Liquidity and central bank policy

These things a twenty first century central banker knows:

The corporate world is gotten more complex since the advent of financial engineering.  The continuous expectation of investors to maximise risk adjusted returns leads to increased chances that the firm might succumb  to the temptation of gearing, with the result that the firm goes out of business.  Not all firms are exposed evenly to this risk - it clusters, and those industries most at risk are those with funding and asset mismatches.  This is almost the definition of the base business model of retail banking sector.  So banks have to set up shop at the foot of the volcano.  That's their job.  And those banks all have to do this, to a greater or lesser extent.
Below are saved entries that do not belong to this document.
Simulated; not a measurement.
{"formula": "MoCoRu2", "space_group": "P4/mmm", "property": "Mössbauer parameters", "of": {"nucleus": "99Ru"}, "method": {"name": "r²SCAN", "program": "dft", "known_error": "In our tests its isomer shifts missed 11 measured ones by 0.06 mm/s on average, of a range of 1.9."}, "notes": ["The parameters are for atoms at rest. Velocities are for the γ ray of 89.4 keV. The coupling is eQVzz, for the excited level's tabulated quadrupole moment Q of +231 mb (Stone, IAEA, INDC(NDS)-0833, 2021).", "The hyperfine field rests on the calculated magnetic order, leaves out its orbital and dipolar parts, which can be as large, and isn't given as a value. In our tests on two oxides, with parallel spins, it was 0.9 and 2.9 times the measured one.", "The isomer shift is against Ru metal, from the density at the nucleus by a straight line that is fitted to the measured shifts of 11 sites. Four of those are complex ions, which we calculated in salts of our own choice. We haven't compared this nucleus's calculated couplings with measured ones.", "The gradients are those of the magnetic state, whose order, uneven filling of the orbitals or slight distortion can give a site a gradient or an asymmetry that the structure's symmetry forbids.", "A range runs over a site's atoms, which the magnetic state makes differ.", "The remaining notes are on the crystal's structure and ground state.", "r²SCAN puts the magnetic metals Cr, Fe and Co too low in energy beside many of their compounds, so one that has been made can seem unstable, most of all where that element is among its competing phases.", "r²SCAN can give a metal moments that are too large, or that the real one lacks, and can choose the wrong order."], "caution": "Some of these results are doubtful; see the notes after them.", "values": {"sites": {"Ru": {"isomer_shift_mm_per_s": 0.07, "quadrupole_coupling_mm_per_s": {"from": 0.15, "to": 0.17}, "Vzz_1e21_V_per_m2": {"from": 1.92, "to": 2.19}, "asymmetry": {"from": 0.38, "to": 0.68}, "Vzz_axis": "along c", "contact_hyperfine_field_T": null}}}, "structure": {"cell": {"a": 3.778, "c": 3.717}, "sites": [["Mo", "1a", 0, 0, 0], ["Co", "1c", 0.5, 0.5, 0], ["Ru", "2e", 0, 0.5, 0.5]], "relaxed_in": "r²SCAN", "starting_structure": "a calculated one from the Alexandria database"}, "ground_state": {"method": "r²SCAN", "program": "dft", "energy_above_hull_meV_per_atom": 109, "magnetic_order": "antiferromagnetic"}, "notes_on_the_results": {"notes": ["At Ru, a coarser mesh of k-points changes the quadrupole coupling by 0.01 mm/s.", "At Ru the calculation gives a contact hyperfine field of size 0.0 to 5.1 T.", "By Löwdin's projections, Ru's d orbitals hold 7.28 electrons, and dxy + dx²−y² − (dxz + dyz)/2 − dz² is −0.03, with z along the axis of Vzz. These counts move charge from anions to cations, so they compare only between sites with like neighbours, and to about 0.03 electron. A positive imbalance makes Vzz more positive, but uneven p orbitals, which aren't counted, often outweigh it.", "The remaining notes are on the crystal's structure and ground state.", "In its magnetic order, a distortion strains the crystal by up to 0.7%, which is averaged out in the structure that is given."]}, "run_times": {"this_property": ["r²SCAN single point with electric field gradients, 2 runs (8 atoms, spin-polarised): 43 s (1,764 k-points) and 75 s (3,808 k-points) on 16 vCPUs (AMD EPYC).", "r²SCAN single point (8 atoms, 2,000 k-points, spin-polarised): 48 s on 16 vCPUs (AMD EPYC).", "Together these used 44 vCPU-minutes."]}}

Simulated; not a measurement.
{"formula": "ScTi2Pd8", "space_group": "C2/m", "property": "orbital make-up of the electronic states", "method": {"name": "r²SCAN, with Löwdin's projections of the states", "program": "our DFT code", "known_error": "In our tests on 61 crystals, our DFT code and VASP agreed within 0.05 eV on a centre and 1 point on a share nine times in ten, but another choice of orbitals often changes a share by 10 to 60% of itself, and typically moves a centre by 0.1 eV, or by 0.3 for an early metal's d and 0.7 for a metal's p."}, "notes": ["Our DFT code projects the states on free atoms' orbitals, made orthogonal by Löwdin's method, and our own script averages over energy, so counts and shares are approximate.", "A shell's centre is the mean energy of the middle 80% of its filled states, over all its element's atoms, and its marks are the means around their 10% and 90% points. Its count includes its share of the bonds, so a formally empty shell has one too.", "Energies are from the Fermi level, and states are counted down to −12 eV, or −17 for Sc 3d and Ti 3d. A shell may have gaps between its marks, so its centre is a mean and needn't be a level. Weight in a distant band can pull a mark far out, and the centre too.", "Densities of states are of both spins, and are converged to about 5%, except beside narrow peaks and in dips. Those at the Fermi level are averaged over about 0.1 eV, so beside a steep edge they take in its tail.", "The rest of the states lies in shells that aren't named, such as most elements' outer s, or in no orbital, as between the atoms. Most metals' empty p shells aren't projected on, so their neighbours' counts and shares take in part of that weight.", "The d shell of Sc is wide enough to take in part of the neighbours' states, so its weight in the filled states and at the Fermi level can be too high."], "structure": {"cell": {"a": 14.034, "b": 3.958, "c": 6.407, "beta": 108.07}, "sites": [["Sc", "2a", 0, 0, 0], ["Ti", "4i", 0.2793, 0, 0.3353], ["Pd", "4i", 0.1039, 0, 0.4609], ["Pd", "4i", 0.1806, 0, 0.9159], ["Pd", "4i", 0.3532, 0, 0.7974], ["Pd", "4i", 0.4573, 0, 0.2771]], "relaxed_in": "r²SCAN", "starting_structure": "a calculated one from the Alexandria database"}, "values": {"filled_shells": {"Sc 3d": {"electrons_per_atom": 1.7, "centre_eV": -2.59, "lower_mark_eV": -4.9, "upper_mark_eV": -0.3}, "Ti 3d": {"electrons_per_atom": 2.7, "centre_eV": -2.52, "lower_mark_eV": -4.9, "upper_mark_eV": -0.2}, "Pd 4d": {"electrons_per_atom": 9.3, "centre_eV": -3.21, "lower_mark_eV": -4.9, "upper_mark_eV": -1.4}}, "states_at_the_fermi_level_per_eV_per_atom": 0.56, "mean_states_per_eV_per_atom_in_ranges_from_the_fermi_level": {"−1.5 to 0 eV": 0.76, "−0.3 to 0 eV": 0.63, "0 to 0.3 eV": 0.6, "0 to 1.5 eV": 0.72}, "shares_at_the_fermi_level_percent": {"Ti 3d": 37, "Pd 4d": 28, "Sc 3d": 9, "the rest": 27}, "states_at_the_fermi_level_per_eV_per_atom_of_its_element": {"Sc 3d": 0.53, "Ti 3d": 1.15, "Pd 4d": 0.21}}, "ground_state": {"method": "r²SCAN", "program": "our DFT code", "energy_above_hull_meV_per_atom": 72, "magnetic_order": "none"}, "notes_on_the_results": {"notes": ["Within 1.5 eV of the Fermi level the density of states, per eV and atom and averaged over about 0.1 eV, is highest (1.41) at the lower end of that range. Within 1.5 eV of the Fermi level it is lowest (0.42) at −0.45 eV."]}, "run_times": {"this_property": ["Our DFT code, r²SCAN single point with density of states (11 atoms, 486 k-points, 3,179-point k-mesh for the density of states): 1.8 min on 16 vCPUs (Intel Xeon)."]}}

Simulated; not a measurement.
{"formula": "C12H13BF2O4", "space_group": "P-1", "property": "Bader charges", "method": {"name": "r²SCAN+rVV10, with Bader's analysis of the density", "program": "our DFT code", "known_error": "In our tests on over 100 crystals, our DFT code's and VASP's mean charges of an element differed by 0.01 e in the median, and by about 0.3 e at most, in perchlorates, where our DFT code's match a calculation with all the electrons."}, "notes": ["Sites are numbered by element in the order of the structure's list, and are given only where an element's atoms differ by 0.05 e or more.", "A Bader charge is not an oxidation state: in a salt it's usually smaller, and in an alloy it also counts how the atoms share the space.", "Our own script averages the atoms' charges, and gives any maximum of the density on a bond between two like atoms of a non-metal or metalloid to those atoms.", "The remaining notes are on the crystal's structure and ground state.", "In a crystal of molecules, the gap in r²SCAN+rVV10 was typically 35 to 45% narrower than by G₀W₀ in our tests."], "values": {"mean_charges_e": {"C": 0.29, "H": 0.06, "B": 2.48, "O": -1.26, "F": -0.86}, "charges_of_unlike_sites_e": {"C1": -0.01, "C2": 0.55, "C3": -0.01, "C4": 0.4, "C5": 0.0, "C6": -0.01, "C7": 0.44, "C8": 0.01, "C9": -0.03, "C10": 1.39, "C11": 0.08, "C12": 0.66, "H1": 0.07, "H2": 0.05, "H3": 0.07, "H4": 0.07, "H5": 0.06, "H6": 0.05, "H7": 0.08, "H8": 0.05, "H9": 0.08, "H10": 0.1, "H11": 0.04, "H12": 0.01, "H13": 0.07, "O1": -1.16, "O2": -1.36, "O3": -1.36, "O4": -1.15}, "mean_basin_volumes_Å3": {"C": 9.4, "H": 6.5, "B": 1.1, "O": 14.5, "F": 15.8}}, "structure": {"cell": {"a": 6.678, "b": 8.466, "c": 11.406, "alpha": 82.01, "beta": 80.63, "gamma": 65.34}, "sites": [["C", "2i", -0.0044, 0.2271, 0.093], ["C", "2i", 0.0203, 0.3432, 0.1597], ["C", "2i", 0.1417, 0.1682, 0.9923], ["C", "2i", 0.2121, 0.1871, 0.4825], ["C", "2i", 0.1907, 0.4012, 0.123], ["C", "2i", 0.2527, 0.3236, 0.5336], ["C", "2i", 0.282, 0.656, 0.6969], ["C", "2i", 0.315, 0.2225, 0.9554], ["C", "2i", 0.3354, 0.341, 0.0226], ["C", "2i", 0.3682, 0.0206, 0.3129], ["C", "2i", 0.4707, 0.0349, 0.784], ["C", "2i", 0.4724, 0.1584, 0.8509], ["H", "2i", 0.0454, 0.2356, 0.4568], ["H", "2i", 0.137, 0.8166, 0.8807], ["H", "2i", 0.1166, 0.0812, 0.9408], ["H", "2i", 0.1458, 0.3577, 0.6173], ["H", "2i", 0.2416, 0.0695, 0.5425], ["H", "2i", 0.2116, 0.798, 0.6806], ["H", "2i", 0.2049, 0.4931, 0.1753], ["H", "2i", 0.2168, 0.4404, 0.4724], ["H", "2i", 0.3607, 0.5955, 0.614], ["H", "2i", 0.3478, -0.0188, 0.8031], ["H", "2i", 0.4049, 0.6141, 0.7599], ["H", "2i", 0.4247, 0.2761, 0.5517], ["H", "2i", 0.4691, 0.3836, -0.0056], ["B", "2i", 0.2148, 0.8163, 0.2841], ["O", "2i", 0.1106, 0.5955, 0.7398], ["O", "2i", 0.216, 0.9621, 0.3451], ["O", "2i", 0.3769, 0.7764, 0.1766], ["O", "2i", 0.3712, 0.1384, 0.375], ["F", "2i", 0.0046, 0.8678, 0.2524], ["F", "2i", 0.2671, 0.6707, 0.3643]], "relaxed_in": "r²SCAN+rVV10", "starting_structure": "a measured one from the Crystallography Open Database"}, "ground_state": {"method": "r²SCAN+rVV10", "program": "our DFT code", "energy_above_hull_meV_per_atom": 172, "magnetic_order": "none"}, "notes_on_the_results": {"notes": ["The remaining notes are on the crystal's structure and ground state.", "Its volume ends 9% smaller than in the measured structure from which it began. The calculation leaves out thermal and zero-point expansion."]}, "run_times": {"this_property": ["Our DFT code, r²SCAN+rVV10 single point with Bader charges (64 atoms, 80 k-points): 35 s on 16 vCPUs (AMD EPYC)."]}}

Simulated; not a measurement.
{"formula": "LaOCl", "space_group": "P4/nmm", "property": "relaxed structure and ground state", "method": {"name": "vdW-DF-cx", "program": "VASP 6.6.1", "in_general": "The crystal is relaxed with density functional theory in VASP, a plane-wave PAW code, using vdW-DF-cx, a nonlocal van der Waals functional, with spin. DFT starts from a learned potential's guess (PET-MAD or PET-OMat) where that lies near the starting structure, and from the starting structure too where the guess goes far. A few collinear magnetic orders are tried wherever a moment survives, and the relaxation keeps the starting symmetry unless such an order lowers it. All this is at 0 K, for perfectly ordered crystals, without zero-point energy, spin–orbit coupling or a Hubbard U. VASP gives the energies, forces and stresses, and our own optimiser moves the atoms and the cell, with the stress corrected for the finite cutoff."}, "values": {"volume_Å3_per_atom": 19.03, "density_g_per_cm3": 5.54, "formation_energy_eV_per_atom": -3.353, "band_gap_eV": 3.96, "least_direct_gap_eV": 3.96, "magnetic_order": "none"}, "structure": {"origin_choice": 2, "cell": {"a": 4.078, "c": 6.867}, "sites": [["La", "2c", 0.25, 0.25, 0.1766], ["O", "2a", 0.75, 0.25, 0], ["Cl", "2c", 0.25, 0.25, 0.6317]], "relaxed_in": "vdW-DF-cx", "starting_structure": "a measured one from the Crystallography Open Database", "before_relaxation": {"space_group": "P4/nmm", "origin_choice": 2, "cell": {"a": 4.12, "c": 6.883}, "sites": [["La", "2c", 0.25, 0.25, 0.1756], ["O", "2a", 0.75, 0.25, 0], ["Cl", "2c", 0.25, 0.25, 0.6299]]}}, "measured": ["Measured at 293 K: a = 4.120 Å and c = 6.883 Å (Maslen et al., Acta Crystallographica B, 1996; COD 2101549). The relaxed volume is 2.3% smaller. In the measured cell, the relaxed fractional coordinates put every atom within 0.02 Å of its measured place."], "notes_on_the_results": {"notes": ["Relaxed LaOCl: space group P4/nmm, 6 atoms in the primitive cell, 19.03 Å³ per atom, 5.54 g/cm³", "Neighbours: La has 4 O at 2.37 Å and 5 Cl (1 at 3.12 and 4 at 3.17 Å) [1 more Cl at 3.74 Å]. O has 4 La at 2.37 Å. Cl has 5 La (1 at 3.12 and 4 at 3.17 Å). The shortest La–La distance is 3.77 Å.", "Formation energy: −3.353 eV per atom, from double hcp La (space group P6_3/mmc), O₂ molecules and Cl₂ molecules.", "Magnetism: no moments survive from a start with parallel spins.", "Band gap (vdW-DF-cx): 3.96 eV, direct, at Γ."]}, "run_times": {"this_calculation": ["VASP, vdW-DF-cx single point, 2 runs (6 atoms): 45 s (75 k-points, spin-polarised, light settings) and 53 s (150 k-points) on 16 vCPUs (AMD EPYC).", "The learned potential PET-OMat, finite-difference Hessian to precondition DFT's relaxation (6 atoms): 11 s on 4 vCPUs (AMD EPYC).", "VASP, vdW-DF-cx relaxation (6 atoms, 75 k-points, 4 steps): 98 s on 16 vCPUs (AMD EPYC).", "VASP, vdW-DF-cx single point with band energies (6 atoms, 72 k-points, bands at 82 k-points): 62 s on 16 vCPUs (AMD EPYC).", "Together these used 70 vCPU-minutes."]}}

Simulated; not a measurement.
{"formula": "CoTiO3", "space_group": "R-3", "property": "the gap and the moments in a hybrid functional", "method": {"name": "a hybrid functional, starting from the crystal as relaxed in r²SCAN+U (U = 2.3 eV on Co and 1.4 eV on Ti)", "program": "dft", "settings": {"hybrid": "B3LYP"}, "run_in": "B3LYP", "as_run": ["The DFT code calculated the crystal as relaxed in r²SCAN+U, with no atom moved and in its magnetic order, in B3LYP, which has 20% exact exchange at every range, with parameters fitted to molecules."], "in_general": "Bands and any moments are made self-consistent in the hybrid from the ground state's magnetic order, with atoms held and without spin–orbit coupling. The less a crystal screens, the more exact exchange it needs. In our tests against 125 nonmagnetic solids' measured gaps, HSE06 was mostly nearer where PBE0 gave under 5 eV, which averaged 0.5 too wide. PBE0 was nearer above. Beyond 6.5 eV both fell short. The DFT code gives the levels and the moments, and our own scripts find the band edges among them."}, "notes": ["The DFT code calculated the crystal as relaxed in r²SCAN+U, with no atom moved and in its magnetic order, in B3LYP, which has 20% exact exchange at every range, with parameters fitted to molecules."], "values": {"band_gap_by_B3LYP_in_eV": 3.81}, "structure": {"cell": {"a": 5.08, "c": 13.897}, "sites": [["Co", "6c", 0, 0, 0.1432], ["Ti", "6c", 0, 0, 0.3546], ["O", "18f", 0.0183, 0.3719, 0.9208]], "relaxed_in": "r²SCAN+U (U = 2.3 eV on Co and 1.4 eV on Ti)", "starting_structure": "a measured one from the Crystallography Open Database"}, "notes_on_the_results": {"notes": ["Band gap (B3LYP): 3.81 eV, indirect. The least direct gap is 3.83 eV. That is in the zone of the magnetic cell, which is twice as large as the crystal's primitive cell and folds its bands. r²SCAN+U's own gap is 2.88 eV, and its least direct gap is 2.90 eV.", "Moments in B3LYP: Co 2.57 (2.59 before) μB, with a net moment of 0.00 μB per formula unit."]}, "run_times": {"this_calculation": ["B3LYP single point (20 atoms, 32 k-points, spin-polarised): 63 s on 16 vCPUs (Intel Xeon)."]}}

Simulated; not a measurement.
{"formula": "La12Ni6P", "space_group": "Im-3", "property": "orbital make-up of the electronic states", "method": {"name": "r²SCAN, with Löwdin's projections of the states", "program": "our DFT code", "known_error": "In our tests on 61 crystals, our DFT code and VASP agreed within 0.05 eV on a centre and 1 point on a share nine times in ten, but another choice of orbitals often changes a share by 10 to 60% of itself, and typically moves a centre by 0.1 eV, or by 0.3 for an early metal's d and 0.7 for a metal's p."}, "notes": ["Our DFT code projects the states on free atoms' orbitals, made orthogonal by Löwdin's method, and our own script averages over energy, so counts and shares are approximate.", "A shell's centre is the mean energy of the middle 80% of its filled states, over all its element's atoms, and its marks are the means around their 10% and 90% points. Its count includes its share of the bonds, so a formally empty shell has one too.", "Energies are from the Fermi level, and states are counted down to −12 eV, or −17 for La 5d and P 3p. A shell may have gaps between its marks, so its centre is a mean and needn't be a level. Weight in a distant band can pull a mark far out, and the centre too.", "Densities of states are of both spins, and are converged to about 5%, except beside narrow peaks and in dips. Those at the Fermi level are averaged over about 0.1 eV, so beside a steep edge they take in its tail.", "The rest of the states lies in shells that aren't named, such as most elements' outer s, or in no orbital, as between the atoms. Most metals' empty p shells aren't projected on, so their neighbours' counts and shares take in part of that weight.", "The d shell of La is wide enough to take in part of the neighbours' states, so its weight in the filled states and at the Fermi level can be too high.", "The f shell of La is empty in the free atom, so its count is mixed in from other states, and its weight in the filled states and at the Fermi level depends much on the projection."], "values": {"filled_shells": {"La 5d": {"electrons_per_atom": 2.3, "centre_eV": -1.7, "lower_mark_eV": -3.3, "upper_mark_eV": -0.3}, "La 4f": {"electrons_per_atom": 0.2, "centre_eV": -1.49, "lower_mark_eV": -2.8, "upper_mark_eV": -0.2}, "Ni 3d": {"electrons_per_atom": 8.8, "centre_eV": -2.17, "lower_mark_eV": -2.8, "upper_mark_eV": -1.4}, "P 3p": {"electrons_per_atom": 3.9, "centre_eV": -2.65, "lower_mark_eV": -3.2, "upper_mark_eV": -1.3}}, "states_at_the_fermi_level_per_eV_per_atom": 1.14, "mean_states_per_eV_per_atom_in_ranges_from_the_fermi_level": {"−1.5 to 0 eV": 0.88, "−0.3 to 0 eV": 0.83, "0 to 0.3 eV": 1.29, "0 to 1.5 eV": 1.28}, "shares_at_the_fermi_level_percent": {"La 5d": 68, "Ni 3d": 8, "La 4f": 7, "P 3p": 2, "the rest": 16}, "states_at_the_fermi_level_per_eV_per_atom_of_its_element": {"La 5d": 1.23, "La 4f": 0.13, "Ni 3d": 0.27, "P 3p": 0.33}}, "structure": {"cell": {"a": 10.118}, "sites": [["La", "24g", 0, 0.1794, 0.3089], ["Ni", "12e", 0.1268, 0, 0.5], ["P", "2a", 0, 0, 0]], "relaxed_in": "r²SCAN", "starting_structure": "a guess, made by putting other elements into a known structure and scaling its cell"}, "ground_state": {"method": "r²SCAN", "program": "our DFT code", "energy_above_hull_meV_per_atom": 82, "magnetic_order": "none"}, "notes_on_the_results": {"notes": ["Within 1.5 eV of the Fermi level the density of states, per eV and atom and averaged over about 0.1 eV, is highest (1.78) at the upper end of that range. Within 1.5 eV of the Fermi level it is lowest (0.59) at −0.50 eV."]}, "run_times": {"this_property": ["Our DFT code, r²SCAN single point with density of states (19 atoms, 5×5×5 k-mesh, 9×9×9 k-mesh for the density of states): 52 s on 16 vCPUs (Intel Xeon)."]}}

If a central banker want to avoid systemic risks, he tries to put in place measures which address this risk.  Perhaps a demand for higher capital buffers (some of which capital operates a s a liquidity buffer).  But banks respond to these capital requirements by grossing down their balance sheets rather than taking the direct hit to their share price as a result of the likely reduction in equity returns which happens when the regulator asks banks to sit on more capital.  

In the limit, the banks become not only heavily regulated by government, but the key mechanism for allocating credit (capital) to those parts of the economy that need it becomes a quasi-government function.  Bank returns become largely policy driven and the financial services industry starts to resemble a government department with ludicrously paid employees.  It is not that regulator imposition has unforeseen effects on liquidity of firms and systemic liquidity per so, it is that these banks need to place their business at the foot of the volcano in the first place.  You can't legislate geography away, so to speak.

When firms go bust, they often go through an illiquidity phase on their way to extinction.  This must continue to happen for Schumpeterian reasons, so policy setters need to distinguish when to act and when not to act.  This determines their actions vis-a-vis their role as final liquidity providers - i.e. lenders of last resort.  But if you do this too generously you end up with an economy of zombie corporations - Japan has faced this situation for decades.  And if you don't do it too actively, you enable avoidable contractions and recessions.  The ease with which various central banks pull this trigger largely drives the modern discussion of progressivism versus the Austrian or neo-classical approach in politics. 

Finally, even if central bankers and policy makers decided that they'd run the risk of forcing banks to hold dramatically more capital, as a kind of ground zero solution to the negative consequences of the inherently systemic nature of banking, the industry would migrate increasingly to the shadow banking sector.  This is already happening to some degree - witness the birth of so-called peer to peer lending.